TASK ITEM
From the first line to the last, set down the data exactly as given.
————————
Simulation summary

Crystal & Symmetry & System & expt. & Theory & Remark & Result \\
\hline
TiSnSe4 & P3m1, no. 156 & uniaxial [0001] strain of +2.25% & - & r²SCAN+rVV10 & - & calculated band gap Eg 0.22 eV \\
TlGaSSe & - & isolated sheet & - & SCAN & doubtful & CBM depth below vacuum 4.13 eV \\
LiCuS & P6_3/mmc, no. 194 & - & - & PBE+D3 & - & harmonic average of the effective mass of holes over crystal directions 0.299 m_e \\
In3GaSe3S & P3m1, no. 156 & 2 GPa & - & rVV10 & - & wavenumber of the lowest-lying optical phonon at the Brillouin zone centre (negative if imaginary) 23.74 cm^-1 \\
Mg4Se3Te & Cm, no. 8 & +1.5% equibiaxial strain in (001) & - & DFT-PBEsol & - & calculated band gap Eg 1.97 eV \\
CaVO3 & Cmcm & - & - & DFT-r2SCAN & - & largest local spin magnetic moment μ_spin 1.025 Bohr magnetons \\
rutile VO2 & P42/mnm & +2% uniaxial strain along [001], other dimensions held & - & DFT-PBEsol & - & net spin moment 0.33 Bohr magnetons per atom \\
PbSi4C2Ge3 & R3m & +2.4% biaxial strain in the (0001) plane & - & rev-vdW-DF2 & - & (0001) out-of-plane strain -0.777 % \\
InGa3AlN5 & Cm & - & - & SevenNet-l3i5+D3(BJ) (machine-learned potential) & - & bulk modulus 166 GPa \\
Nb2O5 & P2/m, no. 10 & - & band gap = 3.1 eV (monoclinic, powder, diffuse reflectance spectroscopy) & GW (G0W0@PBEsol) & - & calculated band gap Eg 2.87 eV \\
Cu2GaAlO4 & P2/m, no. 10 & - & - & SevenNet-l3i5+D3(BJ) (machine-learned potential) & - & ΔHf -1.72 eV atom⁻¹ \\
CoNi3Cu2Sn2 & Pm, no. 6 & +2.4% equibiaxial strain in (010) & - & DFT-PBE & - & density of states N(E) averaged over approximately EF ± 0.2 eV 0.754 states/eV per atom; spin polarization near the Fermi level -23.21 %; largest local spin magnetic moment μ_spin 0.703 Bohr magnetons \\
melilite-type Ba2CoSi2O7 & - & magnetic moments reversed on every other (100) plane & - & DFT-r2SCAN & - & largest local spin magnetic moment μ_spin 2.652 Bohr magnetons \\
HgBa2Ca2Pd3O8 & P4/mmm, no. 123 & - & - & DFT-PBEsol & - & ΔHf -1.67 eV atom⁻¹ \\
3C-SiC & F-43m & at 2.5 GPa & SiC (F-43m) at ambient pressure: volume = 10.35 Å³/atom (diffraction) & LAK & - & mean atomic volume 10.3 A^3/atom \\
CrPCl & - & isolated sheet, uniaxial strain of +3% in the sheet plane, transverse to the shortest primitive vector, no Poisson relaxation & - & WC & - & net spin moment 0.67 Bohr magnetons per atom \\
shandite Co3Sn2S2 & - & -1% equibiaxial strain in (11-20) & unstrained Co3Sn2S2 (R-3m): volume = 15.54 Å³/atom (diffraction) & DFT-PBEsol & - & mean atomic volume 14.8 A^3/atom \\
cubic SrTiO3 & - & +0.75% equibiaxial strain in (001) & unstrained SrTiO3 (Pm-3m): volume = 11.85 Å³/atom (diffraction) & PET-MAD-S 1.6 (machine-learned potential) & - & mean atomic volume 12.0 A^3/atom \\
Ru2Br3I3 & Amm2, no. 38 & +2.4% equibiaxial strain in (100) & - & rev-vdW-DF2 & - & density of states N(E) averaged over approximately EF ± 0.2 eV 0.783 states/eV per atom \\
CuAlC2O6 & R-3, no. 148 & +1.5% equibiaxial strain in (0001) & - & DFT-r2SCAN & - & mean atomic volume 9.2 A^3/atom \\
K2In2Fe2O7 & P-31m, no. 162 & - & - & PBE+U & - & net spin moment 0.00 Bohr magnetons per atom \\
MgAl2O4 spinel & - & - & volume = 9.42 Å³/atom (diffraction) & MACE-MPA-0 (machine-learned potential) & - & mean atomic volume 9.7 A^3/atom \\
TaNb2TiCo8 & P3m1 & - & - & DFT-PBE & - & net spin moment 0.34 Bohr magnetons per atom \\
GeSnO4 & P-4m2 & - & - & DFT-PBE & - & wavenumber of the lowest-lying optical phonon at the Brillouin zone centre (negative if imaginary) 100.2 cm^-1 \\
GaAs & - & uniaxial [001] strain of -3% & - & RPBE & - & energy relative to the unstrained structure 4.919 meV per atom; tension-positive uniaxial stress -2.074 GPa \\
SrCaVO4 & I4mm, no. 107 & -2.4% strain along [001], no Poisson relaxation & - & DFT-PBEsol & - & density of states N(E) averaged over approximately EF ± 0.2 eV 0.341 states/eV per atom; spin polarization near the Fermi level 80.05 %; largest local spin magnetic moment μ_spin 0.504 Bohr magnetons; tension-positive uniaxial stress -6.486 GPa \\
Tb2NiSi2 & C2/m, no. 12 & - & - & DFT-PBE & - & mean atomic volume 19.1 A^3/atom \\
Zn4Te3S & Cc, no. 9 & P1 configuration, 42% heteroatomic pairs & - & PET-OMAD-S (machine-learned potential) & - & speed of sound (shear waves, polycrystal) 2.118 km/s; elastic-constant Debye temperature TD 238.9 K \\
ScMoMnCo & P4mm, no. 99 & - & - & DFT-PBE & - & density of states N(E) averaged over approximately EF ± 0.2 eV 0.866 states/eV per atom; average band velocity magnitude at EF 2.140 10⁵ m/s; spin polarization near the Fermi level 68.77 %; largest local spin magnetic moment μ_spin 1.064 Bohr magnetons \\
w-BN & P6_3mc, no. 186 & - & BN (cubic, F-43m): shear modulus = 409 GPa; BN (hexagonal, P63/mmc): Young's modulus = 84 GPa (ceramic, hot-pressed, parallel direction) & rev-vdW-DF2 & - & VRH shear modulus G 385.7 GPa; Hill Young's modulus EH 863.6 GPa; energy relative to the P63/mmc phase 11.61 meV per atom \\
ErAgSn & F-43m, no. 216 & - & - & SevenNet-0 (machine-learned potential) & - & wavenumber of the lowest-lying optical phonon at the Brillouin zone centre (negative if imaginary) 110.9 cm^-1 \\
SnSi2 & I-4m2 & -1.5% biaxial strain in the (001) plane & - & DFT (LDA) & - & mean atomic volume 23.2 A^3/atom \\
————————
SOLUTION TO THIS EXERCISE
Simulation summary

Crystal & Symmetry & System & expt. & Theory & Remark & Result \\
\hline
TiSnSe4 & P3m1, no. 156 & uniaxial [0001] strain of +2.25% & - & r²SCAN+rVV10 & - & calculated band gap Eg 0.22 eV \\
TlGaSSe & - & isolated sheet & - & SCAN & doubtful & CBM depth below vacuum 4.13 eV \\
LiCuS & P6_3/mmc, no. 194 & - & - & PBE+D3 & - & harmonic average of the effective mass of holes over crystal directions 0.299 m_e \\
In3GaSe3S & P3m1, no. 156 & 2 GPa & - & rVV10 & - & wavenumber of the lowest-lying optical phonon at the Brillouin zone centre (negative if imaginary) 23.74 cm^-1 \\
Mg4Se3Te & Cm, no. 8 & +1.5% equibiaxial strain in (001) & - & DFT-PBEsol & - & calculated band gap Eg 1.97 eV \\
CaVO3 & Cmcm & - & - & DFT-r2SCAN & - & largest local spin magnetic moment μ_spin 1.025 Bohr magnetons \\
rutile VO2 & P42/mnm & +2% uniaxial strain along [001], other dimensions held & - & DFT-PBEsol & - & net spin moment 0.33 Bohr magnetons per atom \\
PbSi4C2Ge3 & R3m & +2.4% biaxial strain in the (0001) plane & - & rev-vdW-DF2 & - & (0001) out-of-plane strain -0.777 % \\
InGa3AlN5 & Cm & - & - & SevenNet-l3i5+D3(BJ) (machine-learned potential) & - & bulk modulus 166 GPa \\
Nb2O5 & P2/m, no. 10 & - & band gap = 3.1 eV (monoclinic, powder, diffuse reflectance spectroscopy) & GW (G0W0@PBEsol) & - & calculated band gap Eg 2.87 eV \\
Cu2GaAlO4 & P2/m, no. 10 & - & - & SevenNet-l3i5+D3(BJ) (machine-learned potential) & - & ΔHf -1.72 eV atom⁻¹ \\
CoNi3Cu2Sn2 & Pm, no. 6 & +2.4% equibiaxial strain in (010) & - & DFT-PBE & - & density of states N(E) averaged over approximately EF ± 0.2 eV 0.754 states/eV per atom; spin polarization near the Fermi level -23.21 %; largest local spin magnetic moment μ_spin 0.703 Bohr magnetons \\
melilite-type Ba2CoSi2O7 & - & magnetic moments reversed on every other (100) plane & - & DFT-r2SCAN & - & largest local spin magnetic moment μ_spin 2.652 Bohr magnetons \\
HgBa2Ca2Pd3O8 & P4/mmm, no. 123 & - & - & DFT-PBEsol & - & ΔHf -1.67 eV atom⁻¹ \\
3C-SiC & F-43m & at 2.5 GPa & SiC (F-43m) at ambient pressure: volume = 10.35 Å³/atom (diffraction) & LAK & - & mean atomic volume 10.3 A^3/atom \\
CrPCl & - & isolated sheet, uniaxial strain of +3% in the sheet plane, transverse to the shortest primitive vector, no Poisson relaxation & - & WC & - & net spin moment 0.67 Bohr magnetons per atom \\
shandite Co3Sn2S2 & - & -1% equibiaxial strain in (11-20) & unstrained Co3Sn2S2 (R-3m): volume = 15.54 Å³/atom (diffraction) & DFT-PBEsol & - & mean atomic volume 14.8 A^3/atom \\
cubic SrTiO3 & - & +0.75% equibiaxial strain in (001) & unstrained SrTiO3 (Pm-3m): volume = 11.85 Å³/atom (diffraction) & PET-MAD-S 1.6 (machine-learned potential) & - & mean atomic volume 12.0 A^3/atom \\
Ru2Br3I3 & Amm2, no. 38 & +2.4% equibiaxial strain in (100) & - & rev-vdW-DF2 & - & density of states N(E) averaged over approximately EF ± 0.2 eV 0.783 states/eV per atom \\
CuAlC2O6 & R-3, no. 148 & +1.5% equibiaxial strain in (0001) & - & DFT-r2SCAN & - & mean atomic volume 9.2 A^3/atom \\
K2In2Fe2O7 & P-31m, no. 162 & - & - & PBE+U & - & net spin moment 0.00 Bohr magnetons per atom \\
MgAl2O4 spinel & - & - & volume = 9.42 Å³/atom (diffraction) & MACE-MPA-0 (machine-learned potential) & - & mean atomic volume 9.7 A^3/atom \\
TaNb2TiCo8 & P3m1 & - & - & DFT-PBE & - & net spin moment 0.34 Bohr magnetons per atom \\
GeSnO4 & P-4m2 & - & - & DFT-PBE & - & wavenumber of the lowest-lying optical phonon at the Brillouin zone centre (negative if imaginary) 100.2 cm^-1 \\
GaAs & - & uniaxial [001] strain of -3% & - & RPBE & - & energy relative to the unstrained structure 4.919 meV per atom; tension-positive uniaxial stress -2.074 GPa \\
SrCaVO4 & I4mm, no. 107 & -2.4% strain along [001], no Poisson relaxation & - & DFT-PBEsol & - & density of states N(E) averaged over approximately EF ± 0.2 eV 0.341 states/eV per atom; spin polarization near the Fermi level 80.05 %; largest local spin magnetic moment μ_spin 0.504 Bohr magnetons; tension-positive uniaxial stress -6.486 GPa \\
Tb2NiSi2 & C2/m, no. 12 & - & - & DFT-PBE & - & mean atomic volume 19.1 A^3/atom \\
Zn4Te3S & Cc, no. 9 & P1 configuration, 42% heteroatomic pairs & - & PET-OMAD-S (machine-learned potential) & - & speed of sound (shear waves, polycrystal) 2.118 km/s; elastic-constant Debye temperature TD 238.9 K \\
ScMoMnCo & P4mm, no. 99 & - & - & DFT-PBE & - & density of states N(E) averaged over approximately EF ± 0.2 eV 0.866 states/eV per atom; average band velocity magnitude at EF 2.140 10⁵ m/s; spin polarization near the Fermi level 68.77 %; largest local spin magnetic moment μ_spin 1.064 Bohr magnetons \\
w-BN & P6_3mc, no. 186 & - & BN (cubic, F-43m): shear modulus = 409 GPa; BN (hexagonal, P63/mmc): Young's modulus = 84 GPa (ceramic, hot-pressed, parallel direction) & rev-vdW-DF2 & - & VRH shear modulus G 385.7 GPa; Hill Young's modulus EH 863.6 GPa; energy relative to the P63/mmc phase 11.61 meV per atom \\
ErAgSn & F-43m, no. 216 & - & - & SevenNet-0 (machine-learned potential) & - & wavenumber of the lowest-lying optical phonon at the Brillouin zone centre (negative if imaginary) 110.9 cm^-1 \\
SnSi2 & I-4m2 & -1.5% biaxial strain in the (001) plane & - & DFT (LDA) & - & mean atomic volume 23.2 A^3/atom \\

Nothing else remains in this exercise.